Although Orr concludes, “poetry is a small, vulnerable human activity no better or more powerful than thousands of other…activities,” the truth is that humans have been creating poetry far longer than they’ve been creating timepieces or gecko habitats.  Perhaps Philadelphia’s lively scene means that poetry’s traditional yearning for immortality isn’t merely quixotic. “Yo, Philly!” Our poets sing. “There is life after death.” 

Helen W. Mallon once got a black eye at a poetry reading. You can read about it on her blog via www.helenwmallon.com
  

Saturday, August 6, 2011

How I Got a Black Eye at a Poetry Reading

When I was studying fiction writing at the low-residency Vermont College program,  we students sent out monthly packets of blood, sweat, and tears to our professors via the USPS.  The postal clerk, half asleep, would ask, "Does this contain anything liquid, fragile, perishable, or potentially hazardous?"

I always wanted to reply, "God, I hope so."
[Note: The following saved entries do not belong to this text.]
DFT results

Within r²SCAN, a neutral monovacancy (VRh) in face-centered cubic metallic rhodium (27-atom supercell) is found to have a near-Fermi-level density of states (DOS, window half-width ≈ 0.4 eV) of 1.408 states/eV per atom.

Within PBEsol, a neutral Co vacancy defect (VCo) in Ni6CoMn (P4/mmm, No. 123) (32-atom supercell) is found to have a mean outward relaxation of the nearest neighbours around the defect of -0.015 Å and a largest displacement magnitude among host-lattice atoms of 0.017 Å.

CoMnBaAs2 (I-4m2, No. 119) was studied in PBE (remark: doubtful), where its near-Fermi-level density of states (DOS, window half-width ≈ 0.2 eV) equals 0.654 states/eV per atom, its near-E_F spin polarization equals 24.58 % and its maximum atom-resolved spin moment equals 2.792 μB.

A (001) film of RuPt4 (about 14 Å thick ({110} on the underlying cubic axes)) was studied in PBE, where its near-Fermi-level density of states (DOS, window half-width ≈ 0.2 eV) equals 1.121 states/eV per atom.

ordered Ga0.5Al0.5N(1 0 0) (P-4m2, No. 115) (7.9 Å thick film) was studied in PBE0@PBE, where its electron affinity equals 3.0 eV.

A nanosheet of ordered Sn0.75Ge0.25Se (Cm, No. 8) (2-layer slab) was studied in LDA (remark: doubtful), where its VBM depth below vacuum equals 3.9 eV.

Within PBE, the (100) surface of FeRh2Sb (I4/mmm) (8.1 Å film) is found to have a vacuum work function of 4.5 eV.

AgCo (P-6m2, No. 187) was studied in LDA, where its net magnetic moment μ equals 0.8 Bohr magnetons per atom.

The (010) surface of MgLa6In (Cm) (7.5 Å film) was studied in PBE, where its vacuum work function equals 2.8 eV.

Pt2SnSe6 (R-3, No. 148) was studied in PET-OMat-S (machine-learned potential) (remark: doubtful: it includes the strain energy of another functional's geometry), where its formation energy equals -0.4 eV per atom.

NbZr3C4(11-20) (R-3m, No. 166) (4.9 Å thick film) was studied in PET-MAD-S 1.6 (machine-learned potential), where its surface energy equals 3.5 J m-2.

Al4ZnNi(1 0 0) (I422, No. 97) (9.1 Å thick film) was studied in r²SCAN, where its mean nearest-neighbour distance equals 2.416 Å, its slab thickness between the outermost nuclei equals 7.469 Å and its shortest interatomic distance equals 2.366 Å.

Within HSE06@PBE, monoclinic hafnium dioxide(0 1 0) (7.7 Å thick film) is found to have a calculated minimum direct band gap of 3.348 eV. As measured, bulk HfO2 (monoclinic, P21/c) has a smallest direct gap of 5.61 eV (powder, 300 K, diffuse reflectance).

Ge substituting for P in Na4HgP2 (R-3m) (1 in 8) was studied in PET-OMat-S (machine-learned potential), where its substitution energy E_sub equals 1.4 eV.

A neutral B vacancy defect (VB) in InBaBO3F2 (P-62c, No. 190) (48-atom supercell, elemental reference states) was studied in PBEsol, where its ΔE_f equals 10.7 eV.

Within LDA, Y on the In site (YIn) in Al2GaInN4 (P3m1, No. 156) (1/4 substitution) is found to have a calculated maximum gap around the Fermi energy of 1.408 eV and a calculated energy gap between occupied and unoccupied states of 1.408 eV.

Writers want their words to hold compressed power; we want to change the way readers see the world.  We want IMPACT.

First, writing has to impact us.  Before I succumbed to the desire to write fiction (it was a struggle) I took a poetry writing workshop at my old school, Germantown Friends.  High school students and old people like me were mixed in together.  The last session of the class was to be a pot luck dinner and reading held at the home of a father/daughter duo who happened to be taking the class together.  I made a casserole, got my poems together, and parked behind several other cars along the U-shaped driveway.  Balancing glass dish, poems, purse, and myself, I got out of the car, took a couple of steps, and inadvertently hooked my foot on a fallen tree branch I hadn't seen in front of me.

 It was a beautiful pivot, ending in pain.  I knocked on the large front door holding my poems, and thought, "This is a dramatic entrance." Blood ran from my nose to my chin .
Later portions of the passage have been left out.